On a wider scope the question is maybe weather there is the possibility to add a closure to the CV created by newXS() and how to reference it when the c function is called that was registered with it. CvPADLIST() would seem the perfect place, however for XSubs it seems to be invalid to use when PERL_IMPLICIT_CONTEXT is set (comment in the beginning of perl's pad.c. Can it maybe be ignored?). Is there some other place I can put CV local data?

3

There are 3 answers

0
nwellnhof On BEST ANSWER

There's an ANY slot in CV that can be used for custom data and accessed with CvXSUBANY(cv). For example:

CvXSUBANY(cv).any_ptr = my_ptr;

This slot is normally used to store the index for XS ALIASes and the function pointer for XS INTERFACEs.

0
Konrad Eisele On

One possibility is the attach a PERL_MAGIC_ext magic to the SV as described in perlguts:

int  m_free (pTHX_ SV *sv, MAGIC* mg){ ... }
STATIC MGVTBL my_vtbl = { 0, 0, 0, 0, m_free, 0, 0, 0 };
struct ctx;

XS(XS_some_func)
{
    ...
    MAGIC *mg;
    if ((mg = mg_findext((SV*)cv, PERL_MAGIC_ext, &my_vtbl))) {
        ctx *priv = (ctx *)mg->mg_ptr;
    }
    ...
}

And assigning the magic when creating CV via newXS():

   ctx c;
   ...
   CV *cv = newXS(index, XS_some_func, __FILE__);
   MAGIC *mg = sv_magicext((SV *)cv,
                            0,
                            PERL_MAGIC_ext,
                            &my_vtbl,
                            (const char*)&c,
                            sizeof(c));
4
amon On

The simplest (and most likely best) approach would probably be to make the context explicit – expose an object oriented API and use methods instead of functions. When in Perl code a new instance of the class is created you put the context into that object. When your XSUB is called as a method on that object, it will receive the context as first parameter (i.e. ST(0)).

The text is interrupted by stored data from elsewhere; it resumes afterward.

Simulation summary

Zr₂WTe₆ in C2/m, no. 12; PET-OMat-S (machine-learned potential) (remark: doubtful: it includes the strain energy of another functional's geometry); ΔE_f -0.52 eV per atom
ordered Cd₀.₅Zn₀.₅Te in P3m1, no. 156; GGA-PBEsol; average volume per atom 31.1 A^3/atom
ordered In₀.₂Ga₀.₄Al₀.₄P in I-4m2, no. 119, -4.5% biaxial strain in the (001) plane, other dimensions held; r2SCAN+rVV10; calculated energy gap 1.36 eV
VTe2 in P63mc; DFT-LDA; net magnetic moment μ 0.00 Bohr magnetons per atom
Fe₇Ni in I4/mmm, no. 139; EAM (force field); arithmetic mean of the Voigt and Reuss shear moduli 72.79 GPa; E_Hill 190.3 GPa; elastic modulus C11 292.1 GPa; elastic modulus C12 63.50 GPa; elastic modulus C13 139.8 GPa; elastic modulus C33 211.8 GPa
NiPtRu₆ in P4/nmm, no. 129; SevenNet-0 (machine-learned potential); average volume per atom 13.9 A^3/atom
CsCdAs₃O₆ in R3, no. 146; GGA-PBEsol; static k value 8.7
Ta2CdBr6 in C2/m; SOGGA; electronic density of states near the Fermi level (within about 0.2 eV) 0.262 states/eV per atom
SrSb₄O₆Br₂ in I4/mmm, no. 139, +0.75% biaxial strain in the (001) plane; vdW-DF3-opt1; E(ε) − E(0) 1.036 meV per atom; mean in-plane normal stress in the tension-positive convention 1.350 GPa
SnSi₄Ge₄C in Cm, no. 8, +1.5% biaxial strain in the (100) plane; r2SCAN+SOC; average volume per atom 20.4 A^3/atom
CN₂OSe₂ in P2₁2₁2₁, no. 19; rev-vdW-DF2; median photon energy hν for optical transitions 4.912 eV
SrVF₆ in Fm-3m, no. 225; DFT-LDA; net magnetic moment μ 0.12 Bohr magnetons per atom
Calculated properties

| Formula | Space group | Case | Method | Remark | Result |
|---|---|---|---|---|---|
| SnPtS4 | P-3m1 | - | PET-OMAD-S+D3(BJ) (machine-learned potential) | doubtful: it relaxed to a cell whose proportions differ from the given one's by over 8% | shear modulus (Hill average) 32.36 GPa; Young's modulus (Hill average) 82.41 GPa; elastic constant C11 171.7 GPa; elastic constant C12 62.18 GPa; elastic constant C13 42.99 GPa; elastic constant C33 45.11 GPa |
| AlBP2 | C2/m | - | LAK | - | density of states within about 0.2 eV of the Fermi level 0.229 states/eV per atom |
| Ge3Si3N8 | P-6 | ε_biax = +2% in the (0001) plane, all other strains zero | DFT-PBEsol | - | mean distance to the nearest neighbour 1.787 Å; shortest distance from Ge to its first shell of neighbours 1.839 Å; longest distance from Ge to its first shell of neighbours 1.884 Å |
| Cu3TeS3Cl | R3m | applied [1-100]–[11-20] shear of +4.5% | DFT-PBEsol | - | mean electron effective mass 0.56 m_e |
| Ge3Si7 | R3m | under biaxial strain of +1.6% in the (010) plane | GFN1-xTB (tight binding) | - | hole mass (harmonic mean over directions) 0.216 m_e; energy relative to the unstrained cell 5.541 meV/atom; mean in-plane stress, positive in tension 2.426 GPa |
| WMoPtSi3 | Amm2 | in the unit cell of WMoGeSi3 | TPSS | - | calculated band gap 0.00 eV |
| Pb6Se5Te | P3m1 | - | DFT-HSE06 | - | calculated band gap 1.42 eV |
| Al4P2AsSb | Pmm2 | under biaxial strain of -3% in the (010) plane | GFN1-xTB (tight binding) | - | lowest optical phonon at the zone centre (negative if imaginary) -39.04 cm⁻¹ |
[r2SCAN meta-GGA] La11Y5O24 (011) surface (space group No. 5), top layer 3 O, then 3 O and O, from the bulk band edges: valence band maximum below the vacuum level = 5.31 eV
[HSE06 hybrid DFT] PtB2S4O16 (-111) surface (space group No. 2), top layer O, then BO, from the bulk band edges: valence band maximum below the vacuum level = 8.33 eV
[HSE06 hybrid DFT] monoclinic Gd2O3 (space group C2/m), (100) surface, ending in O over Gd, from the bulk band edges: valence band maximum below the vacuum level = 6.10 eV
[HSE06 hybrid DFT] SrGa2O4 (100) surface (space group No. 14), top layer O, then Sr, from the bulk band edges: valence band maximum below the vacuum level = 7.11 eV
[r2SCAN+U] 6H-Ba3Cr2MoO9 (11-20) surface, top layer 2 O, then O, from the bulk band edges: valence band maximum below the vacuum level = 5.20 eV
[HSE06 hybrid DFT] BaCoP2O7 (010) surface (space group No. 2), top layer O, then O and O, from the bulk band edges: valence band maximum below the vacuum level = 7.49 eV
[r2SCAN meta-GGA] KSrPO4 (101) surface (space group No. 62), top layer 2 O, then K, from the bulk band edges: valence band maximum below the vacuum level = 5.78 eV
[r2SCAN+rVV10] ordered Hg0.125Cd0.875Te (100) surface (space group No. 216), top layer a half-occupied layer of Cd, then 4 Te, from the bulk band edges: valence band maximum below the vacuum level = 5.25 eV
[HSE06 hybrid DFT] SrBiO2Br (101) surface (space group No. 63), top layer SrBiO2Br, then SrBiO2Br, from the bulk band edges: valence band maximum below the vacuum level = 5.59 eV
[HSE06 hybrid DFT] Ba2SmNbO6 (111) surface (space group No. 225), top layer a half-occupied layer of Sm, then Ba, from the bulk band edges (remark: 4f levels left out): valence band maximum below the vacuum level = 3.75 eV
[r2SCAN meta-GGA] AgAuS4 (space group P2/c), (102) surface, ending in 2 S over AgAu, from the bulk band edges: valence band maximum below the vacuum level = 5.71 eV
[HSE06 hybrid DFT] Rh2O3(II)-type Fe2O3 (space group Pbcn), (101) surface, ending in O over Fe, from the bulk band edges: valence band maximum below the vacuum level = 7.17 eV [measured: Fe2O3 (hematite (alpha, corundum type), R-3c): ionisation energy 6.6 eV (film, photoelectron spectroscopy)]
[HSE06 hybrid DFT] Pt3V2S8 (110) surface (space group No. 55), top layer Pt, then S, S and V, from the bulk band edges: valence band maximum below the vacuum level = 5.54 eV
[HSE06 hybrid DFT] SrW2O6 (111) surface (space group No. 12), top layer 2 O, then W, from the bulk band edges: valence band maximum below the vacuum level = 4.92 eV
[r2SCAN+rVV10] C4H8Cl2NpO3 (110) surface (space group No. 15), top layer H (out of HC), then H, C, a half-occupied layer of H, a half-occupied layer of C, a half-occupied layer of H, C, O, C (out of HC) and O, from the bulk band edges: valence band maximum below the vacuum level = 5.89 eV
[r2SCAN meta-GGA] KSb4F13 (100) surface (space group No. 82), top layer F, then Sb, F, F, F, F and F, from the bulk band edges: valence band maximum below the vacuum level = 7.72 eV
[r2SCAN+rVV10] Rb4CdBr6 (space group R-3c), (10-11) surface, ending in Br over 2 Rb, from the bulk band edges: valence band maximum below the vacuum level = 5.83 eV
[HSE06 hybrid DFT] AgRh(SO4)2 (101) surface (space group No. 12), top layer O, then 3 O, from the bulk band edges: valence band maximum below the vacuum level = 8.17 eV
[HSE06 hybrid DFT] LaInO3 (10-10) surface (space group No. 185), top layer O, then LaInO, O and LaInO3, from the bulk band edges: valence band maximum below the vacuum level = 6.08 eV
[HSE06 hybrid DFT] ordered Mg0.2Hg0.4Cd0.4Se (1110) surface (space group No. 119), top layer MgHg2Cd2Se5, then MgHg2Cd2Se5, from the bulk band edges: valence band maximum below the vacuum level = 6.01 eV
[HSE06 hybrid DFT] NiPtO3 (space group R-3), (0001) surface, ending in Ni over 3 O, from the bulk band edges: valence band maximum below the vacuum level = 6.31 eV
[HSE06 hybrid DFT] CrWF6 (space group R-3), (10-14) surface, ending in F over F and CrWF2, from the bulk band edges: valence band maximum below the vacuum level = 5.96 eV
[r2SCAN+rVV10] ordered Sn0.25Ge0.75Te (010) surface (space group No. 31), top layer 2 Ge, then SnTe4, from the bulk band edges: valence band maximum below the vacuum level = 4.30 eV
[HSE06 hybrid DFT] In3CrF6 (11-20) surface (space group No. 148), top layer In, then In, 4 F, In and F, from the bulk band edges: valence band maximum below the vacuum level = 4.56 eV
[r2SCAN meta-GGA] La2HfVN5 (space group Cmc21), (010) surface, ending in N over N, from the bulk band edges: valence band maximum below the vacuum level = 5.50 eV
[r2SCAN+rVV10] ordered InAs0.75P0.25 (110) surface (space group No. 215), top layer In2AsP, then In2As2, from the bulk band edges: valence band maximum below the vacuum level = 5.16 eV
[HSE06 hybrid DFT] orthorhombic Sr2Si (100) surface, top layer Sr, then Sr, from the bulk band edges: valence band maximum below the vacuum level = 2.32 eV
[HSE06 hybrid DFT] trirutile-type Li2TiF6 (110) surface, top layer F, then 2 F, from the bulk band edges: valence band maximum below the vacuum level = 11.44 eV
[HSE06 hybrid DFT] antifluorite Rb2O (331) surface (space group No. 225), top layer Rb, then O, from the bulk band edges: valence band maximum below the vacuum level = 2.57 eV
[HSE06 hybrid DFT] Sr3MoO6 (001) surface (space group No. 14), top layer O, then O and SrMo, from the bulk band edges: valence band maximum below the vacuum level = 6.25 eV
[HSE06 hybrid DFT] C16H12MnN2O4 (space group P-1), (011) surface, ending in NH over H (out of CH), C, C, 2 C (out of C2H) and H, from the bulk band edges: valence band maximum below the vacuum level = 6.82 eV
[r2SCAN+U] BaFe2(P2O7)F2 (100) surface (space group No. 59), top layer a half-occupied layer of Fe, then 2 O, from the bulk band edges: valence band maximum below the vacuum level = 5.32 eV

Computed values

* pristine RuAl(110), surface Ru atom (bonded to 6 Al and 4 Ru, and to 2 Cl of the adsorbate; 0.2 Å above the adsorbate-free surface's top heavy atom) beside reacted SiCl4 (split into Cl2Si (on Ru) and 2 × Cl (on Al and Ru)), coverage = 1.00/nm2: r2SCAN ΔSCF on r2SCAN+rVV10 geometries (remark: its lab check passed, but had no case like this; other products may be lower) binding energy offset of the ruthenium 3d5/2 photoemission peak from the substrate's own peak 0.20 eV, initial-state contribution to the Ru 3d5/2 core-level shift relative to the substrate peak 0.39 eV, final-state component of the Ru 3d5/2 CLS (referenced to the substrate line) -0.19 eV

First-principles data

DFT (LDA) run on Ca2SnTe3 (P-3m1) finished: average volume per atom = 30.3 Å3/atom
DFT (PBEsol) run on FePt5 (Cmmm), ferromagnetic (001) sheets with alternating magnetization finished: average DOS within approximately ±0.4 eV of the Fermi level = 1.054 states/eV per atom, highest spin magnetic moment among all atomic sites = 3.203 μB, ΔE relative to the FM-initialized calculation = -6.75 meV per Fe atom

DFT results

Y₂Pd₅Ag [#139] by r²SCAN => number of 4d electrons per yttrium atom in filled states 2.0, centre of gravity of the occupied Y 4d states with respect to the Fermi energy -2.97 eV, number of 4d electrons per palladium atom in filled states 9.3, centre of gravity of the occupied Pd 4d states with respect to the Fermi energy -2.89 eV, number of 4d electrons per silver atom in filled states 9.7, centre of gravity of the occupied Ag 4d states with respect to the Fermi energy -5.26 eV
Ca2FeSbO6 [P21/c] by r2SCAN+U => number of 3d electrons per iron atom in filled states 5.6, centre of gravity of the occupied Fe 3d states with respect to the top of the valence band -5.65 eV, number of 5s electrons per antimony atom in filled states 0.6, centre of gravity of the occupied Sb 5s states with respect to the top of the valence band -8.10 eV, number of 5p electrons per antimony atom in filled states 1.1, centre of gravity of the occupied Sb 5p states with respect to the top of the valence band -4.66 eV
BaSrCrAmO₆ [#15] by r2SCAN+U shifted to the HSE06 gap => index of refraction for b-polarized light (589 nm) 2.43, n(589 nm) nearly ⊥ ab 3.82, n(589 nm) at 9° from the a axis 3.92
vacancy-ordered double perovskite Cs2HfBr6 [Fm-3m] by r2SCAN+rVV10 => Cs-site V_zz 0.00 ×10²¹ V/m², Hf-site V_zz 0.00 ×10²¹ V/m², Br-site V_zz 12.7 ×10²¹ V/m², bromine electric field gradient (EFG) asymmetry parameter 0.00, magnitude of the Br quadrupole coupling constant 95.1 MHz, maximum bromine nuclear quadrupole resonance (NQR) frequency 47.6 MHz
TiGeMoO₆ [#163] by r2SCAN+U => Bader volume averaged over Ti sites 6.7 Å³, Bader volume averaged over Ge sites 6.0 Å³, Bader volume averaged over Mo sites 10.7 Å³, Bader volume averaged over O sites 11.6 Å³
PbBiO2Br [Cmcm] by r²SCAN => number of 6p electrons per bismuth atom in filled states 1.4, centre of gravity of the occupied Bi 6p states with respect to the top of the valence band -3.33 eV, number of 2p electrons per oxygen atom in filled states 4.9, centre of gravity of the occupied O 2p states with respect to the top of the valence band -2.57 eV, number of 4p electrons per bromine atom in filled states 5.5, centre of gravity of the occupied Br 4p states with respect to the top of the valence band -1.59 eV
Cs₂RbFe(CN)₆ [#14] by r²SCAN => electron effective mass m_e* at 7° from a 24 mₑ, electron effective mass m_e* at 7° from the (001) normal 33 mₑ, electron effective mass along b 41 mₑ
ordered K₂.₇₅Li₀.₂₅MnO₄ [#121] by r2SCAN+U => electron effective mass along the c axis 23 mₑ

Computed values

1. Mg4TaO5 (No. 87): HSE06 (remark: without LO-TO splitting) highest zone-center phonon 538 cm-1
2. InGa2Te2 (R3m): PET-OMat-S (machine-learned potential) (remark: without LO-TO splitting) highest zone-center phonon 131 cm-1
3. HfNbSi2C4 (No. 156), -2.25% biaxial (0001) strain at constant perpendicular cell length: HSE06 (remark: without LO-TO splitting) highest zone-center phonon 868 cm-1
4. Ta3Cu2Al3 (No. 156): PBEsol (remark: without LO-TO splitting) highest zone-center phonon 345 cm-1
5. HfTiMnCo (No. 99): PBEsol (remark: without LO-TO splitting) highest zone-center phonon 308 cm-1
6. Te2As2Se (No. 166): r²SCAN+D3(BJ) (remark: without LO-TO splitting) highest zone-center phonon 226 cm-1
7. CdLaYAl (No. 216): PBEsol (remark: without LO-TO splitting) highest zone-center phonon 201 cm-1
8. Ta2ZrN3 (No. 46): PBEsol (remark: without LO-TO splitting) highest zone-center phonon 679 cm-1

DFT results

Formula	Case	Theory	Remark	Result
gas-phase reaction AlH2(CH3O) → AlH3 + HCHO	-	CCSD(T)//PBE0-D3(BJ)	the same calculation in ωB97M-V missed its lab check	ΔH<sub>r</sub>(T = 298 K) 221.8 kJ mol⁻¹
the gas-phase reaction Al(CH3CH(CH2)CH3)2(EtCp) → Al(CH3CH(CH2)CH3)2 + EtCp	-	r2SCAN-D4//PBE0-D3(BJ)	not checked against measurements	ΔH<sub>r</sub>(T = 298 K) 314.3 kJ mol⁻¹
gas-phase reaction SiH4 → SiH3 + H	-	PBE0-D3(BJ)	not checked against measurements	ΔH<sub>r</sub>(T = 298 K) 365.3 kJ mol⁻¹; entropy change of the reaction at 298 K and 1 bar 127 J/(mol K)
gas-phase reaction SiF(CH3)3 → SiF(CH3)2 + CH3	-	r2SCAN+rVV10//PBE0-D3(BJ)	not checked against measurements	ΔH<sub>r</sub>(T = 298 K) 369.8 kJ mol⁻¹
gas-phase abstraction Ir(MeCp)(chd) + NH2 → Ir(cyclo[CH2CHCHCHCHCH])(MeCp) + NH3	chd: 1,3-cyclohexadiene	PW6B95-D3(BJ)//ωB97X-D3(BJ)	the same calculation in ωB97M-V missed its lab check on transition metals' reaction enthalpies	ΔH<sub>r</sub>(T = 298 K) -78.4 kJ mol⁻¹
gas-phase reaction TiCp2Me2 + HF → TiCp2MeF + CH4	-	ωB97M-V//PBE0-D3(BJ)	not checked against measurements	298 K reaction enthalpy -192.7 kJ mol⁻¹; G(products) − G(reactants) at 298 K and 1 bar -194 kJ mol⁻¹; G(products) − G(reactants) at 500 K and 1 bar -194 kJ mol⁻¹; G(products) − G(reactants) at 700 K and 1 bar -193 kJ mol⁻¹
gas-phase reaction GeH3(NHtBu) → GeH3(NH2) + Me2C=CH2	-	ωB97M-V//PBE0-D3(BJ)	not checked against measurements	298 K reaction enthalpy 62.8 kJ mol⁻¹; G(products) − G(reactants) at 298 K and 1 bar 10 kJ mol⁻¹; G(products) − G(reactants) at 500 K and 1 bar -26 kJ mol⁻¹; G(products) − G(reactants) at 700 K and 1 bar -62 kJ mol⁻¹
gas-phase reaction Al(EtCp)(CH3)2 → AlH(CH3)2 + cyclo[C(CHCH3)CHCHCHCH]	-	ωB97M-V//PBE0-D3(BJ)	this method missed its lab check	ΔH<sub>r</sub>(T = 298 K) 185.0 kJ mol⁻¹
Computed values

scheelite-type WBaO4
functional: PET-OMAD-S (machine-learned potential)
remark: without LO-TO splitting
highest Γ-point phonon frequency: 910 cm⁻¹
experiment: highest zone-centre phonon = 926 cm⁻¹ (scheelite, single crystal, 300 K, Raman scattering)

PdSiGe (I-4m2)
functional: GGA-PBEsol
remark: without LO-TO splitting
highest Γ-point phonon frequency: 228 cm⁻¹

ZnCdS2 (P-4m2, tetragonal), +2.4% biaxial strain in the (001) plane, other dimensions held
functional: RPBE
remark: without LO-TO splitting
highest Γ-point phonon frequency: 263 cm⁻¹

GaSb
functional: GGA-PBEsol
remark: without LO-TO splitting
highest Γ-point phonon frequency: 220 cm⁻¹
experiment: highest zone-centre phonon = 225.6 cm⁻¹ (zinc blende, Raman scattering)

RuTe2 (Pa-3, cubic)
functional: PET-OMAD-S (machine-learned potential)
remark: without LO-TO splitting
highest Γ-point phonon frequency: 224 cm⁻¹
experiment: highest zone-centre phonon = 247 cm⁻¹ (single crystal, 80 K, far-infrared reflectance peak)

alpha-ThSi2-type LaSi2 (I41/amd, tetragonal)
functional: GGA-PBEsol
remark: without LO-TO splitting
highest Γ-point phonon frequency: 414 cm⁻¹

Al2PAs (P-4m2)
functional: GGA-PBEsol
remark: without LO-TO splitting
highest Γ-point phonon frequency: 414 cm⁻¹

L12 Sn3La
functional: GGA-PBEsol
remark: without LO-TO splitting
highest Γ-point phonon frequency: 148 cm⁻¹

Cu<sub>2</sub>CdSnTeSe<sub>3</sub> in Cm, Cu vacancy, under the most favorable growth conditions for the defect / r²SCAN+rVV10 with HSE06 band edges / defect formation energy at the valence band maximum (q = 0) 0.53 eV / defect formation energy at the valence band maximum (q = -1) 0.57 eV
C15 GdFe2 in Fd-3m, (111) surface, ending in half a plane of Fe over Gd / DFT-r2SCAN / local moment on the iron atoms nearest the surface 2.78 μB / local moment on the gadolinium atoms nearest the surface 7.51 μB
indium monosulfide in R3m, In vacancy, under growth conditions most conducive to the defect, on the 3a site at (0, 0, 0) / r²SCAN+rVV10 with HSE06 band edges (remark: further charges may be stable) / defect formation energy at the valence band maximum (q = +1) 3.13 eV / defect formation energy at the valence band maximum (q = 0) 3.07 eV / defect formation energy at the valence band maximum (q = -1) 3.14 eV / defect formation energy at the valence band maximum (q = -2) 5.10 eV / defect formation energy at the valence band maximum (q = -3) 6.80 eV
Y<sub>3</sub>CuSiS<sub>7</sub> in P6<sub>3</sub>, Si vacancy / r²SCAN with HSE06 band edges (remark: further charges may be stable) / E(-2/-4) - E<sub>VBM</sub> 1.82 eV / E<sub>CBM</sub> - E(-2/-4) 0.93 eV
Simulation summary

crystal, space group, system, method, result
PdCuSn8, "C222, no. 21", -1.2% [100] uniaxial strain, PBE, atomic volume 25 Å³/atom
trigonal barium disilicide, "P-3m1, no. 164", (0001) plane strained biaxially by -3%, revPBE, "density of electronic states g(E) within roughly 0.2 eV on either side of the Fermi level 0.280 states/eV per atom; mean Fermi velocity ⟨vF⟩ 5.615 10⁵ m/s; E_strain 18.15 meV per atom; average in-plane normal stress (+ tensile, − compressive) -3.958 GPa"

Computed values

[PBE] CuAu-ordered GaAlN2 in P-4m2: B0 = 182 GPa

That is basically equivalent to melpomene's comment from the XS/C++ perspective, but does not require the extra wrapper closure.

If only one context per process exists, using global variables would also be legitimate – perhaps a necessary evil. Compare also Safely storing static data in XS.

I know of no mechanism to directly associate extra data with xsubs. It may be possible to pull of some magic with the CV, but that sounds unnecessarily complicated unless you can't afford to put your context into a Perl object.